**Work request**
Return the full listing, so that each line matches the original exactly.

**Information provided**

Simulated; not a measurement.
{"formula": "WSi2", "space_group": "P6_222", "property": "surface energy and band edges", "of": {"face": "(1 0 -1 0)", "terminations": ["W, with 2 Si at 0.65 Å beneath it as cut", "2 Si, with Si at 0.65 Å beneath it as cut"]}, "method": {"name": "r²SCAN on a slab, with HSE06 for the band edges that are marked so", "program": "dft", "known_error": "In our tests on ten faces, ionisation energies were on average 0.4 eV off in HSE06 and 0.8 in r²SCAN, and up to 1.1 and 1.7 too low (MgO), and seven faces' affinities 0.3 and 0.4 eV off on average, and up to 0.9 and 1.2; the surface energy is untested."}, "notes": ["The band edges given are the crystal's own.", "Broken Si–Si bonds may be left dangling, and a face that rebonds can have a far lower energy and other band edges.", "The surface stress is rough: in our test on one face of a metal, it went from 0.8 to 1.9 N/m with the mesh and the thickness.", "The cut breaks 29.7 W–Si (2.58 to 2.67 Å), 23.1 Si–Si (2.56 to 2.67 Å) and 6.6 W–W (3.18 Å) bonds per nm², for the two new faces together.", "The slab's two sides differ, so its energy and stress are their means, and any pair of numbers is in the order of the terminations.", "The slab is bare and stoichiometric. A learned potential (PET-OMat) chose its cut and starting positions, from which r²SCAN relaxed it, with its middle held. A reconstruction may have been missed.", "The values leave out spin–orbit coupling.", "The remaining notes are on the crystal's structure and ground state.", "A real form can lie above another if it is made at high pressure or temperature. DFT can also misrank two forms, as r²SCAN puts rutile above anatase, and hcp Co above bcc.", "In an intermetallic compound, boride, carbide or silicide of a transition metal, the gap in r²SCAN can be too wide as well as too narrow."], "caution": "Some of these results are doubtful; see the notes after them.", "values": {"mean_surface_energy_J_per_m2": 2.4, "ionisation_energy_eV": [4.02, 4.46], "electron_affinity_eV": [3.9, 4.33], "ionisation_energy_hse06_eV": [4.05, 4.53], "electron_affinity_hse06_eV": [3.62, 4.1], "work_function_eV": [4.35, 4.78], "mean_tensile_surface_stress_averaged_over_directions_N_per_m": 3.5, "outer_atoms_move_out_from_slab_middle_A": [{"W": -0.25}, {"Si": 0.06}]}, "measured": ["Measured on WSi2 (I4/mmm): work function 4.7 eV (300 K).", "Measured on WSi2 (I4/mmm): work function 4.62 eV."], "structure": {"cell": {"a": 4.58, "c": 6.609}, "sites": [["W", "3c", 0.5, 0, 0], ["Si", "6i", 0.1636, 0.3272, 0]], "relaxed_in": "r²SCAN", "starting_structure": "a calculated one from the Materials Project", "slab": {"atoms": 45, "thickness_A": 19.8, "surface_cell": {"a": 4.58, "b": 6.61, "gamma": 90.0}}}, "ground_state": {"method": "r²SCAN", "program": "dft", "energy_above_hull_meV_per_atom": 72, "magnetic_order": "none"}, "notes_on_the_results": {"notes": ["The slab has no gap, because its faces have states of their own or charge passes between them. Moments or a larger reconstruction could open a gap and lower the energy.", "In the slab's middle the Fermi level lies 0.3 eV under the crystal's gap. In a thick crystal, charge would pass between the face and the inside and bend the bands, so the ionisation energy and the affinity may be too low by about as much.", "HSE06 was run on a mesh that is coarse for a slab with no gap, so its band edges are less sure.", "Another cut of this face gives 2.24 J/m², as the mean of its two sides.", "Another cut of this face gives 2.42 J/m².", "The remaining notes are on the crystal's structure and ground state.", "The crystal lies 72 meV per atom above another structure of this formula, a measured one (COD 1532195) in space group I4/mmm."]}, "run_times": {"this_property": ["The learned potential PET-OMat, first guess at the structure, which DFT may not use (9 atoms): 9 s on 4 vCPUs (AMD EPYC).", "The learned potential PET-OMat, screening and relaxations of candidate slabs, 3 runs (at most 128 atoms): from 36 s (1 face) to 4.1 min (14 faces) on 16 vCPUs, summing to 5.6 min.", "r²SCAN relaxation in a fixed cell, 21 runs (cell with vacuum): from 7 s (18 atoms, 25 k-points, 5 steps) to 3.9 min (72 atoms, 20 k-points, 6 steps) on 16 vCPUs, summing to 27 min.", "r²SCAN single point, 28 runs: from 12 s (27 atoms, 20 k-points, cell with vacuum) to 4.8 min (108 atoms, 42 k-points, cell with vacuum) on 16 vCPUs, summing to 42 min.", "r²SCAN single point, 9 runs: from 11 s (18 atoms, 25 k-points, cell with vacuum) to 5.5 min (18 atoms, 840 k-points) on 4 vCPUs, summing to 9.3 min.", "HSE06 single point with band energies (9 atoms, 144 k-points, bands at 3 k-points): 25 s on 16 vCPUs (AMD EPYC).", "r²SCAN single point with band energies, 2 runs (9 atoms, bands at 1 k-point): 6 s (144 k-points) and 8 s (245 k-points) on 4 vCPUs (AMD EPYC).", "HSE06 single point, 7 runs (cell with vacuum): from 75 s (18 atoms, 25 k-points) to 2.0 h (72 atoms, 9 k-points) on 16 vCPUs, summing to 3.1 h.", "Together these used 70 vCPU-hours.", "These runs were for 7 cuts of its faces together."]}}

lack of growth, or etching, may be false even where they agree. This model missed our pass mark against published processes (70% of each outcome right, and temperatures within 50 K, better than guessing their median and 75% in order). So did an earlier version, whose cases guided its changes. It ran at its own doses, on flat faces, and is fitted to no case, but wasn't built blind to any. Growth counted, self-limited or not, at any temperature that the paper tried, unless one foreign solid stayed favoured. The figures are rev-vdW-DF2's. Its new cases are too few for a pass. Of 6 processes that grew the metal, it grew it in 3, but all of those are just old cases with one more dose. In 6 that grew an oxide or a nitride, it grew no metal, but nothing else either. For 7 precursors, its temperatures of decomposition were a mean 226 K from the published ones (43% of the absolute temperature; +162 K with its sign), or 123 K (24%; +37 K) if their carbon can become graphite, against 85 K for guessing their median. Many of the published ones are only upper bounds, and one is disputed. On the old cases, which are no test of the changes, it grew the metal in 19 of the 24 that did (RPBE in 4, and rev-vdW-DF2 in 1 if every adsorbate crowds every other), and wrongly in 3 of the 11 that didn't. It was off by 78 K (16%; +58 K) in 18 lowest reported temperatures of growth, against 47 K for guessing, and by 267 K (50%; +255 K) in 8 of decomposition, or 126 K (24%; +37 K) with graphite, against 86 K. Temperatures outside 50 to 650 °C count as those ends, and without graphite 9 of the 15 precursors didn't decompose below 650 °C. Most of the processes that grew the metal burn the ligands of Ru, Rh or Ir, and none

**Solution for this exercise**
Simulated; not a measurement.
{"formula": "WSi2", "space_group": "P6_222", "property": "surface energy and band edges", "of": {"face": "(1 0 -1 0)", "terminations": ["W, with 2 Si at 0.65 Å beneath it as cut", "2 Si, with Si at 0.65 Å beneath it as cut"]}, "method": {"name": "r²SCAN on a slab, with HSE06 for the band edges that are marked so", "program": "dft", "known_error": "In our tests on ten faces, ionisation energies were on average 0.4 eV off in HSE06 and 0.8 in r²SCAN, and up to 1.1 and 1.7 too low (MgO), and seven faces' affinities 0.3 and 0.4 eV off on average, and up to 0.9 and 1.2; the surface energy is untested."}, "notes": ["The band edges given are the crystal's own.", "Broken Si–Si bonds may be left dangling, and a face that rebonds can have a far lower energy and other band edges.", "The surface stress is rough: in our test on one face of a metal, it went from 0.8 to 1.9 N/m with the mesh and the thickness.", "The cut breaks 29.7 W–Si (2.58 to 2.67 Å), 23.1 Si–Si (2.56 to 2.67 Å) and 6.6 W–W (3.18 Å) bonds per nm², for the two new faces together.", "The slab's two sides differ, so its energy and stress are their means, and any pair of numbers is in the order of the terminations.", "The slab is bare and stoichiometric. A learned potential (PET-OMat) chose its cut and starting positions, from which r²SCAN relaxed it, with its middle held. A reconstruction may have been missed.", "The values leave out spin–orbit coupling.", "The remaining notes are on the crystal's structure and ground state.", "A real form can lie above another if it is made at high pressure or temperature. DFT can also misrank two forms, as r²SCAN puts rutile above anatase, and hcp Co above bcc.", "In an intermetallic compound, boride, carbide or silicide of a transition metal, the gap in r²SCAN can be too wide as well as too narrow."], "caution": "Some of these results are doubtful; see the notes after them.", "values": {"mean_surface_energy_J_per_m2": 2.4, "ionisation_energy_eV": [4.02, 4.46], "electron_affinity_eV": [3.9, 4.33], "ionisation_energy_hse06_eV": [4.05, 4.53], "electron_affinity_hse06_eV": [3.62, 4.1], "work_function_eV": [4.35, 4.78], "mean_tensile_surface_stress_averaged_over_directions_N_per_m": 3.5, "outer_atoms_move_out_from_slab_middle_A": [{"W": -0.25}, {"Si": 0.06}]}, "measured": ["Measured on WSi2 (I4/mmm): work function 4.7 eV (300 K).", "Measured on WSi2 (I4/mmm): work function 4.62 eV."], "structure": {"cell": {"a": 4.58, "c": 6.609}, "sites": [["W", "3c", 0.5, 0, 0], ["Si", "6i", 0.1636, 0.3272, 0]], "relaxed_in": "r²SCAN", "starting_structure": "a calculated one from the Materials Project", "slab": {"atoms": 45, "thickness_A": 19.8, "surface_cell": {"a": 4.58, "b": 6.61, "gamma": 90.0}}}, "ground_state": {"method": "r²SCAN", "program": "dft", "energy_above_hull_meV_per_atom": 72, "magnetic_order": "none"}, "notes_on_the_results": {"notes": ["The slab has no gap, because its faces have states of their own or charge passes between them. Moments or a larger reconstruction could open a gap and lower the energy.", "In the slab's middle the Fermi level lies 0.3 eV under the crystal's gap. In a thick crystal, charge would pass between the face and the inside and bend the bands, so the ionisation energy and the affinity may be too low by about as much.", "HSE06 was run on a mesh that is coarse for a slab with no gap, so its band edges are less sure.", "Another cut of this face gives 2.24 J/m², as the mean of its two sides.", "Another cut of this face gives 2.42 J/m².", "The remaining notes are on the crystal's structure and ground state.", "The crystal lies 72 meV per atom above another structure of this formula, a measured one (COD 1532195) in space group I4/mmm."]}, "run_times": {"this_property": ["The learned potential PET-OMat, first guess at the structure, which DFT may not use (9 atoms): 9 s on 4 vCPUs (AMD EPYC).", "The learned potential PET-OMat, screening and relaxations of candidate slabs, 3 runs (at most 128 atoms): from 36 s (1 face) to 4.1 min (14 faces) on 16 vCPUs, summing to 5.6 min.", "r²SCAN relaxation in a fixed cell, 21 runs (cell with vacuum): from 7 s (18 atoms, 25 k-points, 5 steps) to 3.9 min (72 atoms, 20 k-points, 6 steps) on 16 vCPUs, summing to 27 min.", "r²SCAN single point, 28 runs: from 12 s (27 atoms, 20 k-points, cell with vacuum) to 4.8 min (108 atoms, 42 k-points, cell with vacuum) on 16 vCPUs, summing to 42 min.", "r²SCAN single point, 9 runs: from 11 s (18 atoms, 25 k-points, cell with vacuum) to 5.5 min (18 atoms, 840 k-points) on 4 vCPUs, summing to 9.3 min.", "HSE06 single point with band energies (9 atoms, 144 k-points, bands at 3 k-points): 25 s on 16 vCPUs (AMD EPYC).", "r²SCAN single point with band energies, 2 runs (9 atoms, bands at 1 k-point): 6 s (144 k-points) and 8 s (245 k-points) on 4 vCPUs (AMD EPYC).", "HSE06 single point, 7 runs (cell with vacuum): from 75 s (18 atoms, 25 k-points) to 2.0 h (72 atoms, 9 k-points) on 16 vCPUs, summing to 3.1 h.", "Together these used 70 vCPU-hours.", "These runs were for 7 cuts of its faces together."]}}

lack of growth, or etching, may be false even where they agree. This model missed our pass mark against published processes (70% of each outcome right, and temperatures within 50 K, better than guessing their median and 75% in order). So did an earlier version, whose cases guided its changes. It ran at its own doses, on flat faces, and is fitted to no case, but wasn't built blind to any. Growth counted, self-limited or not, at any temperature that the paper tried, unless one foreign solid stayed favoured. The figures are rev-vdW-DF2's. Its new cases are too few for a pass. Of 6 processes that grew the metal, it grew it in 3, but all of those are just old cases with one more dose. In 6 that grew an oxide or a nitride, it grew no metal, but nothing else either. For 7 precursors, its temperatures of decomposition were a mean 226 K from the published ones (43% of the absolute temperature; +162 K with its sign), or 123 K (24%; +37 K) if their carbon can become graphite, against 85 K for guessing their median. Many of the published ones are only upper bounds, and one is disputed. On the old cases, which are no test of the changes, it grew the metal in 19 of the 24 that did (RPBE in 4, and rev-vdW-DF2 in 1 if every adsorbate crowds every other), and wrongly in 3 of the 11 that didn't. It was off by 78 K (16%; +58 K) in 18 lowest reported temperatures of growth, against 47 K for guessing, and by 267 K (50%; +255 K) in 8 of decomposition, or 126 K (24%; +37 K) with graphite, against 86 K. Temperatures outside 50 to 650 °C count as those ends, and without graphite 9 of the 15 precursors didn't decompose below 650 °C. Most of the processes that grew the metal burn the ligands of Ru, Rh or Ir, and none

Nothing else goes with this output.